Directors’ Residency Requirements
Instead of a majority of resident Canadian directors, OBCA corporations need only 25% resident Canadian directors. Moreover, residency requirements for the managing director, for board meetings, and for committee membership have been dropped (ss. 118(3), 126(6) and (7) and 127(1)).
Conflicts of Interest
For purposes of disclosing potential conflicts of interest, if a director or officer has provided general notice to the board of directors of a material interest in another entity, the director or officer must subsequently inform the board of any material change in his or her interest. Furthermore, a conflicted director may not attend any part of a meeting during which the relevant contract or transaction is discussed (ss. 132(5) and (5.2)).
Sending Financial Statements
Offering corporations need to send annual and interim financial statements only to shareholders who request them, instead of to all shareholders except those explicitly opting out. This is consistent with NI 51-102, but the CBCA still requires materials to be sent unless a shareholder opts out (ss. 154(3) and 160).
CSA Review of Best Practices and Disclosure Requirements
The CSA will be undertaking a broad review of existing guidelines for best practices in corporate governance (NP 58-201) and related corporate governance disclosure requirements (NI 58-101). The regulators plan to publish their findings and any proposed amendments for comment in 2008.
CEO/CFO Certifications and Internal Controls
After reviewing and considering the comments on its 2007 proposals related to CEO and CFO certifications, the CSA decided to make significant changes and will be publishing revised proposals in 2008. Although the substance of the changes will be known only once a new proposal is published, the regulators have said that the certification requirements for venture issuers will be substantially reduced. As a result, pending new rules, CEOs and CFOs of venture issuers are permitted to remove references in their certifications to the establishment and maintenance of disclosure controls and internal controls.

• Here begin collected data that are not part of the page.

Calculated properties

compound & space group & system & observed & theory & result \\
\hline
pyrochlore lutetium stannate & - & - & - & HSE & calculated minimum direct band gap 4.40 eV \\
Mg3SiPo(0001) surface & #166 & - & - & r²SCAN+rVV10 & E_surf 0.12 J m-2 \\
Ti3Au4C2 & #164 & - & - & r²SCAN & theoretical density 12.23 g/cm³; E_hull (compound itself excluded from the hull) 0 meV per atom; cohesive energy per atom 5.38 eV per atom; DOS at the Fermi level 0.32 per eV per atom \\
Bi2Si4O11 & #1 & - & - & r²SCAN & V/N 18.1 Å^3/atom \\
Ag3Po2 & P21/m & - & - & r²SCAN & V/N 26.6 Å^3/atom \\
Sc2B3C & #63 & - & - & r²SCAN & enthalpy of formation -0.74 eV per atom \\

Under the 2007 proposals, CEOs and CFOs would have had to evaluate the issuer’s internal controls and disclose in MD&A whether or not the controls were effective and any remediation plans related to “reportable deficiencies.” There was no proposal for issuers’ external auditors to provide opinions on internal controls, unlike in the United States. Pending new Canadian rules, cross-border issuers still have to comply with the U.S. internal control rules. The SEC has recently attempted to make the U.S. rules less onerous by
• proposing that the compliance deadlines for the smallest issuers be extended by an additional year;
• publishing guidance for management on how to evaluate a company’s internal controls using a topdown, risk-based approach;
• eliminating the requirement for auditors to evaluate management’s assessment of internal controls, and requiring them only to provide an opinion on the actual effectiveness of the controls; and
• redefining the term “material weakness” using a reasonableness standard so that fewer weaknesses have to be reported.

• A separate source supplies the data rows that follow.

First-principles data

Task: estimate the PBEsol result for RbPS3 (Immm).
Answer: cell volume per atom 27.1 Å^3/atom

Q: What does optB86b-vdW give for Zr3Cu (P4/mmm)?
A: The cell volume per atom is 19.9 Å^3/atom.

Task: estimate the LDA result for CoAuSn2 (P-3m1, #164).
Answer: cell volume per atom 18.5 Å^3/atom

Q: What does HSE06 give for Zn4Sn3GeN8 (P1, #1)?
A: The cell volume per atom is 12.9 Å^3/atom.

Q: What does r2SCAN give for Co5Al4Ge (P4/mmm, #123)?
A: The cell volume per atom is 11.4 Å^3/atom.

Task: estimate the r2SCAN result for hcp Au.
Answer: cell volume per atom 17.6 Å^3/atom
As measured, it has a volume of 17.77 Å³/atom (diffraction).

Task: estimate the LDA result for Mg5S3Se2 (Cm) (+2.4% biaxial strain in the (001) plane).
Answer: cell volume per atom 23.6 Å^3/atom

Q: What does HSE06 give for eta-AuSn4 (Ccce) (+1.6% biaxial strain in the (001) plane)?
A: The cell volume per atom is 25.8 Å^3/atom.
Experiment gives unstrained AuSn4 (Aea2) a volume of 24.84 Å³/atom (diffraction).

Q: What does r2SCAN give for ordered AlAs0.6Sb0.4 (Imm2, #44) (remark: doubtful: two programs disagree under PBEsol)?
A: The cell volume per atom is 25.3 Å^3/atom.

Q: What does PET-MAD-S 1.6 (machine-learned potential) give for Nb2Ti2CN2 (Imm2, #44)?
A: The cell volume per atom is 11.6 Å^3/atom.

Task: estimate the PBEsol result for Ta2WGe6 (C222).
Answer: cell volume per atom 15.5 Å^3/atom

Q: What does HSE06 give for Cs2CuAuO4 (Amm2, #38)?
A: The cell volume per atom is 23.7 Å^3/atom.

Q: What does TM give for GaAl2Bi3 (Imm2, #44)?
A: The cell volume per atom is 31.6 Å^3/atom.

Task: estimate the PBEsol result for HfAu2 (P6/mmm, #191).
Answer: cell volume per atom 18.0 Å^3/atom

Task: estimate the HSE06 result for Ta3ZrC4 (Pmmm, #47).
Answer: cell volume per atom 11.4 Å^3/atom

Q: What does LDA give for W2GaSi3 (P4mm)?
A: The cell volume per atom is 13.6 Å^3/atom.

Q: What does GFN1-xTB (tight binding) give for In7PAs6 (R3m)?
A: The cell volume per atom is 27.9 Å^3/atom.

Task: estimate the SevenNet-0 (machine-learned potential) result for ordered In0.5Al0.5Sb (R3m, #160).
Answer: cell volume per atom 33.3 Å^3/atom

Q: What does rVV10 give for ordered SnS1.75Se0.25 (Cm, #8)?
A: The cell volume per atom is 24.2 Å^3/atom.

Task: estimate the SCAN result for NaBeAs (P6_3/mmc, #194).
Answer: cell volume per atom 18.4 Å^3/atom
In the lab, it shows a volume of 18.85 Å³/atom (diffraction).

Q: What does HSE06 give for SrMgZnSi2 (I-4m2, #119)?
A: The cell volume per atom is 20.8 Å^3/atom.

Task: estimate the r2SCAN result for PtZn2Cu (Cmmm).
Answer: cell volume per atom 13.5 Å^3/atom

Q: What does r2SCAN give for Nb2AuC (R-3m) (+0.5% biaxial strain in the (10-10) plane)?
A: The cell volume per atom is 15.1 Å^3/atom.

Q: What does AM05 give for V2Co3 (I4/mmm) (at 16 GPa)?
A: The cell volume per atom is 10.4 Å^3/atom.

Task: estimate the PBEsol result for LaYMo2N6 (Pm, #6) (-2.4% strain applied along the [001] axis).
Answer: cell volume per atom 15.7 Å^3/atom

Task: estimate the r2SCAN result for ordered Sr2Ge0.5Sn0.5 (R-3m, #166).
Answer: cell volume per atom 40.0 Å^3/atom

Q: What does r2SCAN give for KLiSe (P-6m2, #187)?
A: The cell volume per atom is 25.9 Å^3/atom.
Experiment gives KLiSe (P4/nmm) a volume of 24.62 Å³/atom (diffraction).

Task: estimate the PBEsol result for ZrAuIn (F-43m, #216).
Answer: cell volume per atom 22.1 Å^3/atom

Q: What does HSE06 give for Al2GaAsP2 (I-4m2, #119)?
A: The cell volume per atom is 21.3 Å^3/atom.

Task: estimate the LDA result for HfAu4Al3 (P4/mmm, #123).
Answer: cell volume per atom 16.3 Å^3/atom

Q: What does HSE06 give for BaSrZnAsSb (Pm, #6)?
A: The cell volume per atom is 33.5 Å^3/atom.

Q: What does MACE-MPA-0 (machine-learned potential) give for Ag3PdNi (P2/m, #10) (at 8 GPa)?
A: The cell volume per atom is 15.1 Å^3/atom.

For more detail on the SEC’s initiatives and an explanation of how the Canadian proposals would have differed from the U.S. rules, please see our client memo SEC Issues Guidance on Internal Control Rules and Redefines “Material Weakness” (June 25, 2007).

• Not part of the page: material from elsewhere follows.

According to WC, ordered Sc<sub>0.5</sub>Al<sub>0.5</sub>N [P3m1] has a calculated bandgap of 3.1 eV.

According to WC, HfO<sub>7</sub>TiY<sub>2</sub> [Cm] has a calculated bandgap of 4.2 eV.

At the GGA-PBEsol level, Co<sub>4</sub>NiPd<sub>3</sub> [Amm2] shows a calculated bandgap of 0.0 eV.

According to MACE-MPA-0 (machine-learned potential), AlGa<sub>2</sub>N<sub>5</sub>Sc<sub>2</sub> [R3m] has a formation enthalpy of -1.0 eV per atom.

TSX Considers Securityholder Approval Requirements for Acquisitions
The TSX is considering requiring securityholder approval when a listed company issues securities to acquire a public company. The TSX requested comments on the appropriate level of dilution that would trigger the voting requirement and the proportion of votes that would be necessary to approve the issuance. The TSX rules currently require securityholder approval for issuances in excess of 25% of the outstanding securities of the listed issuer, but this requirement does not apply when a public company is being acquired (unless a significant portion of the securities are being issued to insiders or the issuance would materially affect control of the listed company).